UCOVI Stage 3: Organise


Business Strategy & People Management: ★☆☆☆☆ Technical Work: ★★★★★ Analytical/Scientific: ★★☆☆☆

Business Strategy & People Management: ★☆☆☆☆
Technical Work: ★★★★★
Analytical/Scientific: ★★☆☆☆



Discipline Overview

Organise your data into a trustworthy analytical model that respects data management principles and best practice but fits the needs of your business. Design and build the model so that processing errors are simple to flag up and rectify, and new features are straightforward to build.

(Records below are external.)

Relaxed point defects in CaTi5O11 (Pnma)

Each is one defect in a periodic cell, named by the atoms that it adds and removes. Nearby atoms may have rearranged, and its site needn't be the most stable one. Unless it was free, the lattice is the bulk crystal's, which may come from another functional.

Ca in place of one Ti atom (Ca13O132Ti59, charge -2), loosely relaxed in r2SCAN:
204
Lattice="0 0 11.3016 12.0466 0 0 0 17.7914 0" pbc="T T T"
O 5.06 0.795 0.002
Ti 3.262 1.332 0
Ca 1.425 4.445 0.024
Ti 3.263 7.564 -0.001
Ti 5.21 10.266 0.001
O 8.552 12.024 0
O 5.461 12.067 0.008
O 5.461 14.621 0.01
O 8.553 14.662 0
Ti 5.21 16.422 0.001
Ti 7.136 13.344 0.08
O 5.261 4.45 1.653
Ti 1.121 13.344 1.798
O 0.951 16.961 1.846
O 11.08 0.763 1.858
O 2.87 0.929 1.87
O 7.312 1.284 1.865
Ti 9.283 1.317 1.878
Ti 0.79 1.354 1.891
O 9.532 3.095 1.857
O 0.52 3.151 1.895
Ca 7.505 4.449 1.854
O 0.524 5.743 1.893
O 9.533 5.801 1.856
Ti 0.793 7.54 1.89
O 7.313 7.608 1.864
Ti 9.284 7.577 1.876
O 2.873 7.966 1.87
O 11.082 8.131 1.857
O 0.951 9.723 1.85
O 9.146 9.887 1.878
Ti 2.75 10.231 1.882
O 4.747 10.253 1.885
Ti 11.231 10.275 1.877
O 2.532 12.018 1.869
O 11.493 12.073 1.874
Ca 4.579 13.344 1.906
O 6.94 13.344 1.886
O 11.492 14.613 1.875
O 2.533 14.667 1.869
O 4.747 16.436 1.885
Ti 11.23 16.41 1.876
Ti 2.751 16.455 1.881
O 9.146 16.798 1.878
Ti 10.916 4.446 1.958
Ca 10.61 13.345 3.742
O 5.061 0.844 3.77
O 8.95 0.925 3.764
O 1.184 1.212 3.768
Ti 3.225 1.303 3.768
Ti 6.857 1.374 3.763
O 3.175 3.022 3.766
O 6.891 3.125 3.76
Ca 1.368 4.45 3.785
Ca 4.892 4.44 3.754
O 11.067 4.45 3.767
O 6.885 5.771 3.763
O 3.184 5.871 3.768
Ti 6.858 7.521 3.762
Ti 3.231 7.589 3.767
O 1.19 7.676 3.768
O 8.952 7.97 3.763
O 5.064 8.058 3.767
O 6.98 9.728 3.765
O 3.115 9.902 3.768
Ti 8.775 10.237 3.764
Ti 5.21 10.26 3.768
O 10.776 10.272 3.762
O 8.555 12.023 3.77
O 5.463 12.063 3.772
O 0.928 13.343 3.76
Ti 7.139 13.344 3.846
O 5.462 14.625 3.773
O 8.555 14.664 3.77
Ti 5.21 16.427 3.768
Ti 8.775 16.45 3.764
O 10.776 16.414 3.762
O 3.115 16.785 3.768
O 6.979 16.96 3.763
Ti 0.79 1.354 5.644
O 0.521 3.151 5.648
Ti 0.792 7.541 5.644
O 9.146 9.887 5.649
Ti 11.231 10.276 5.649
O 11.492 12.073 5.639
Ti 1.121 13.344 5.567
O 11.492 14.613 5.64
Ti 11.231 16.41 5.649
O 9.147 16.799 5.649
O 11.08 0.763 5.669
O 2.87 0.929 5.666
O 7.312 1.289 5.662
Ti 9.283 1.317 5.651
O 9.534 3.095 5.68
Ca 7.508 4.447 5.658
Ti 10.921 4.447 5.733
O 0.524 5.744 5.652
O 9.534 5.8 5.682
O 7.312 7.607 5.662
Ti 9.284 7.577 5.65
O 2.873 7.967 5.665
O 11.081 8.131 5.665
O 0.951 9.723 5.688
Ti 2.75 10.231 5.654
O 4.747 10.253 5.653
O 2.531 12.019 5.652
Ca 4.579 13.344 5.671
O 6.94 13.344 5.652
O 2.532 14.667 5.652
O 4.747 16.435 5.652
Ti 2.75 16.455 5.654
O 0.951 16.961 5.688
O 5.254 4.445 5.865
O 5.059 0.795 7.537
O 8.941 0.93 7.534
O 1.264 1.349 7.541
Ti 3.262 1.334 7.535
Ti 6.842 1.363 7.539
Ca 1.429 4.446 7.55
O 11.121 4.447 7.54
O 1.265 7.549 7.54
Ti 6.842 7.532 7.538
Ti 3.262 7.564 7.535
O 8.943 7.965 7.533
O 5.06 8.103 7.534
O 6.979 9.731 7.535
O 3.123 9.875 7.54
Ti 8.774 10.24 7.532
Ti 5.209 10.266 7.535
O 10.771 10.282 7.531
O 8.552 12.024 7.539
O 5.462 12.067 7.537
O 0.923 13.344 7.528
Ca 10.609 13.345 7.51
O 5.462 14.621 7.537
O 8.553 14.662 7.539
Ti 5.21 16.422 7.535
Ti 8.775 16.447 7.532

Documentation should be performed at this stage and treated as a priority. Your company's data warehouse, lake or lakehouse is the museum for your business. Having bad or no documentation explaining what your core data table assets are, which reports they serve, and where they come from is like visiting an art exhibition where none of the paintings have labels for the artist, title, or date painted.

The model you choose should be adapted to the questions you wish to answer with your data and the size, structure and update-frequency of the data you collect. (You should know your questions and the anatomy of your data having passed the Understand and Collect stages.) But for an intuitive, tried-and-tested default, it's hard to better the Kimball methodology.

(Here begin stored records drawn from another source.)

Si 9.483 0.029 16.629
Si 3.597 5.154 17.01
Si 2.463 1.056 17.146
O 4.415 3.787 17.075
O 6.626 7.461 17.051
O 4.191 8.516 17.1
Si 6.502 0.22 17.196
O 6.317 1.818 17.357
O 2.098 4.965 17.62
Si 0.588 5.534 17.612
Si 4.977 2.558 17.926
Si 5.232 7.556 17.875
O 3.789 1.46 18.013
O 4.432 6.164 17.972
O 1.249 0.976 18.218
O 9.895 10.782 18.161
O 0.571 7.007 18.293
O 10.596 4.558 18.449
O 6.469 10.573 18.683
Si 10.887 0.738 19.02
O 10.038 2.096 19.288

As your analytical model takes shape, prepare for layers of abstraction. Some data objects may be direct copies or replications of live data (eg. raw sales orders from a billing system) with no abstraction, others may be multi-purpose aggregations of raw data (customer purchases by product by week - let's call these layer-1 abstractions). Others still may be filtered or otherwise transformed derivations of layer-1 abstractions that serve specific reports or dashboards (layer-2). Document these data objects as such, and even consider a naming convention for your data tables around this. The higher/more downstream the abstraction layer, the greater the potential for deviation from the truth.

Questions and Considerations

What manual processes can we automate? What checks are in place for errors and gaps in data? Do we have a warehouse load error reporting system? How do we validate the values in our lookup tables and minimise data redundancy? If we lost some of our production data, would the data in our lake or warehouse be recent and complete enough to act as a backup?

People and Teams to Involve

IT and security teams, data engineers, data scientists and analysts.

Discipline Overview

Coding and engineering with data: designing data models and architecture that derive insightful features from raw data points.

Common situations faced

Debugging and fixing ETL failures, designing incremental data processing systems, building history and dimension tables in ways that minimise storage and maximise information retained.

Technologies to learn and specialisms to hone

SQL, Python, Alteryx, DBT, Data Bricks. Database normalisation principles, batch processing, debugging, query optimisation.